Living the Locavore Lifestyle

Hunting, Fishing, Gathering Wild Fruit and Nuts, Growing a Garden, and Raising Chickens Toward a More Sustainable and Healthy Way of Living

by Bruce IngramElaine Ingram

Pub Date: March 13th, 2016
ISBN: 978-1-944962-03-6
Publisher: Secant Publishing

A husband-and-wife team shares methods and recipes for those who want to catch, grow, and cook their own food.

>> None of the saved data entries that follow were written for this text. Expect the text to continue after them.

Calculations on Ge:Bi (Fd-3m, [Bi] = 8.1×10²⁰ cm⁻³, 1.85% of Ge sites) (periodic array of neutral dopants, at the undoped r2SCAN lattice, conduction band edge taken at L) with DFT (r2SCAN) (remark: the same calculation in HSE06 missed its lab check) yield a change in optical m* on switching on spin-orbit coupling for the pristine host in the rigid-band approximation (RBA) at the same n-type carrier density of 0.0 %.
Calculations on GaN (P63mc) with S on 1.39% of the N sites (6.1×10²⁰ cm⁻³) (periodic array of neutral dopants, at the undoped r2SCAN lattice) with DFT (r2SCAN) (remark: the same calculation in HSE06 missed its lab check) yield a change in optical m* on switching on spin-orbit coupling for the pristine host in the rigid-band approximation (RBA) at the same n-type carrier density of 0.0 %.
With DFT (r2SCAN), we obtain for crystalline GaAs (F-43m) containing 6.25 C_As impurities per hundred As sites (1.4×10²¹ cm⁻³) (neutral dopants arranged periodically, cell fixed to the undoped r2SCAN cell) (remark: the same calculation in HSE06 missed its lab check) a relative change in the optical effective mass due to spin-orbit coupling for the undoped host at the same hole density in the rigid-band approximation of 17 %.
Calculations on 2H-WS2 (P63/mmc) with a substitutional P_S density of 5.7×10²⁰ cm⁻³ (1.56% of the S sublattice) (layered crystal in bulk form, ordered neutral dopants, lattice vectors from the r2SCAN+rVV10-relaxed undoped crystal) with r2SCAN on r2SCAN+rVV10 geometries (remark: the same calculation in HSE06 missed its lab check) yield a relative change in the optical effective mass due to spin-orbit coupling for the undoped host at the same hole density in the rigid-band approximation of 1 %.
With DFT (r2SCAN), we obtain for In2O3:Ge (Ia-3, [Ge] = 9.5×10²⁰ cm⁻³, 3.12% of In sites) (periodic array of neutral dopants, site beside 6 O, at the undoped r2SCAN lattice, site symmetry -3) (remark: the same calculation in HSE06 missed its lab check; another form is close in energy, and other methods may prefer it) a change in optical m* on switching on spin-orbit coupling for the pristine host in the rigid-band approximation (RBA) at the same n-type carrier density of 0.0 %.
With DFT (r2SCAN), we obtain for Te-doped GaN (P63mc, 2.78% of N sites substituted, 1.2×10²¹ cm⁻³) (neutral dopants arranged periodically, cell fixed to the undoped r2SCAN cell) (remark: the same calculation in HSE06 missed its lab check) a change in optical m* on switching on spin-orbit coupling for the pristine host in the rigid-band approximation (RBA) at the same n-type carrier density of 0.0 %.
With DFT (r2SCAN), we obtain for 3C-SiC (F-43m) containing 1.8×10²¹ cm⁻³ of substitutional B_Si (3.7% of the Si sublattice) (neutral dopants arranged periodically, cell fixed to the undoped r2SCAN cell) (remark: the same calculation in HSE06 missed its lab check) a relative change in the optical effective mass due to spin-orbit coupling for the undoped host at the same hole density in the rigid-band approximation of 0.0 %.
With r2SCAN on r2SCAN+rVV10 geometries, we obtain for 2H-WS2 (P63/mmc) with a substitutional As_S density of 3.7×10²⁰ cm⁻³ (1% of the S sublattice) (layered crystal in bulk form, ordered neutral dopants, lattice vectors from the r2SCAN+rVV10-relaxed undoped crystal) (remark: the same calculation in HSE06 missed its lab check) a relative change in the optical effective mass due to spin-orbit coupling for the undoped host at the same hole density in the rigid-band approximation of 0.0 %.
With DFT (r2SCAN), we obtain for heavily Zn-doped GaN (P6₃mc) at a doping level of 9.2×10²⁰ cm⁻³ (2.08% of Ga replaced) (neutral dopants arranged periodically, cell fixed to the undoped r2SCAN cell) (remark: the same calculation in HSE06 missed its lab check) a relative change in the optical effective mass due to spin-orbit coupling for the undoped host at the same hole density in the rigid-band approximation of 0.0 %.
Calculations on hexagonal WSe2 (2H, P63/mmc) with 6.25% P occupancy of the Se site (2.0×10²¹ P atoms/cm³) (layered crystal in bulk form, ordered neutral dopants, lattice vectors from the r2SCAN+rVV10-relaxed undoped crystal) with r2SCAN on r2SCAN+rVV10 geometries (remark: the same calculation in HSE06 missed its lab check) yield a relative change in the optical effective mass due to spin-orbit coupling for the undoped host at the same hole density in the rigid-band approximation of 9 %.
Calculations on 2H-WS2 (P63/mmc) with a substitutional As_S density of 5.7×10²⁰ cm⁻³ (1.56% of the S sublattice) (layered crystal in bulk form, ordered neutral dopants, lattice vectors from the r2SCAN+rVV10-relaxed undoped crystal) with r2SCAN on r2SCAN+rVV10 geometries (remark: the same calculation in HSE06 missed its lab check) yield a relative change in the optical effective mass due to spin-orbit coupling for the undoped host at the same hole density in the rigid-band approximation of 1 %.
With DFT (r2SCAN), we obtain for Ge-doped GaAs (F-43m, 6.9×10²⁰ cm⁻³, 3.12% of Ga sites substituted) (neutral dopants arranged periodically, cell fixed to the undoped r2SCAN cell) (remark: the same calculation in HSE06 missed its lab check) a change in optical m* on switching on spin-orbit coupling for the pristine host in the rigid-band approximation (RBA) at the same n-type carrier density of 0.0 %.
Calculations on ZnO (P63mc) with Si on 6.25% of the Zn sites (2.6×10²¹ cm⁻³) (periodic array of neutral dopants, at the undoped r2SCAN lattice) with DFT (r2SCAN) (remark: the same calculation in HSE06 missed its lab check) yield a change in optical m* on switching on spin-orbit coupling for the pristine host in the rigid-band approximation (RBA) at the same n-type carrier density of 0.0 %.
With DFT (r2SCAN), we obtain for ZnO (P63mc) with Sb on 1.39% of the Zn sites (5.9×10²⁰ cm⁻³) (periodic array of neutral dopants, at the undoped r2SCAN lattice, site symmetry 3m) (remark: the same calculation in HSE06 missed its lab check; another form is close in energy, and other methods may prefer it) a change in optical m* on switching on spin-orbit coupling for the pristine host in the rigid-band approximation (RBA) at the same n-type carrier density of 0.0 %.
Calculations on heavily Zr-doped ZnO (P6₃mc) at a doping level of 5.9×10²⁰ cm⁻³ (1.39% of Zn replaced) (neutral dopants arranged periodically, cell fixed to the undoped r2SCAN cell) with DFT (r2SCAN) (remark: the same calculation in HSE06 missed its lab check) yield a change in optical m* on switching on spin-orbit coupling for the pristine host in the rigid-band approximation (RBA) at the same n-type carrier density of 0.0 %.
Calculations on crystalline InP (F-43m) containing 6.25 Ge_P impurities per hundred P sites (1.2×10²¹ cm⁻³) (ordered neutral dopants, lattice constants fixed at pristine r2SCAN+rVV10 values) with DFT (r2SCAN) (remark: the same calculation in HSE06 missed its lab check) yield a relative change in the optical effective mass due to spin-orbit coupling for the undoped host at the same hole density in the rigid-band approximation of 4 %.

The Ingrams (New River Guide, 2015, etc.) outline multiple benefits to living the locavore lifestyle, the least of which is saving money—although it will probably do that too. Mainly they want to eat healthier food that’s not laced with pesticides, antibiotics, and hormones and enjoy the closer ties to nature that living off the land engenders. In short chapters, the authors give the basics: hunting for and butchering deer, turkey, squirrel, rabbit, and grouse; freshwater fishing for largemouth and smallmouth bass, trout, and panfish; gathering wild fruits and nuts, from pawpaws and persimmons to black walnuts and hickory nuts; growing a backyard vegetable garden; and raising chickens for meat and eggs. Interwoven among tips on how to get started in all these endeavors are recipes, along with black-and-white snapshots of the authors, friends, and family hunting, fishing, gathering, and cooking. The last section of the book includes several essays by Bruce, a longtime outdoors writer, on how he began hunting and fishing—despite a late start in stalking animals and his Depression-era parents’ discouraging his first youthful angling expeditions—and the joys of being outdoors with friends and family. This is a book for active locavores looking to hunt, fish, farm, or forage rather than for the more passive type simply wanting to buy local produce from farmers markets and other sources. A primer aimed at beginners, the volume provides an excellent overview of likely food sources, the basics about how to get them, and resources where readers can find further details. The writing is clear and succinct—occasionally, perhaps, too succinct. The authors leave a few questions unanswered—why should one never eat more than one pawpaw, for instance, or never “buy store apples on sale”? But the Ingrams’ research and decades of experience on their 38 acres in Virginia have yielded a rich harvest of locavore lore. Their love of the outdoors and pleasure in providing for themselves, family, and friends come through vividly, whether for armchair hunters, anglers, and gardeners or for those wanting to use their advice to catch or grow their own food.

A slender book about hunting and gathering that should be useful for those preparing to go out in the field and delightful for those just dreaming about it.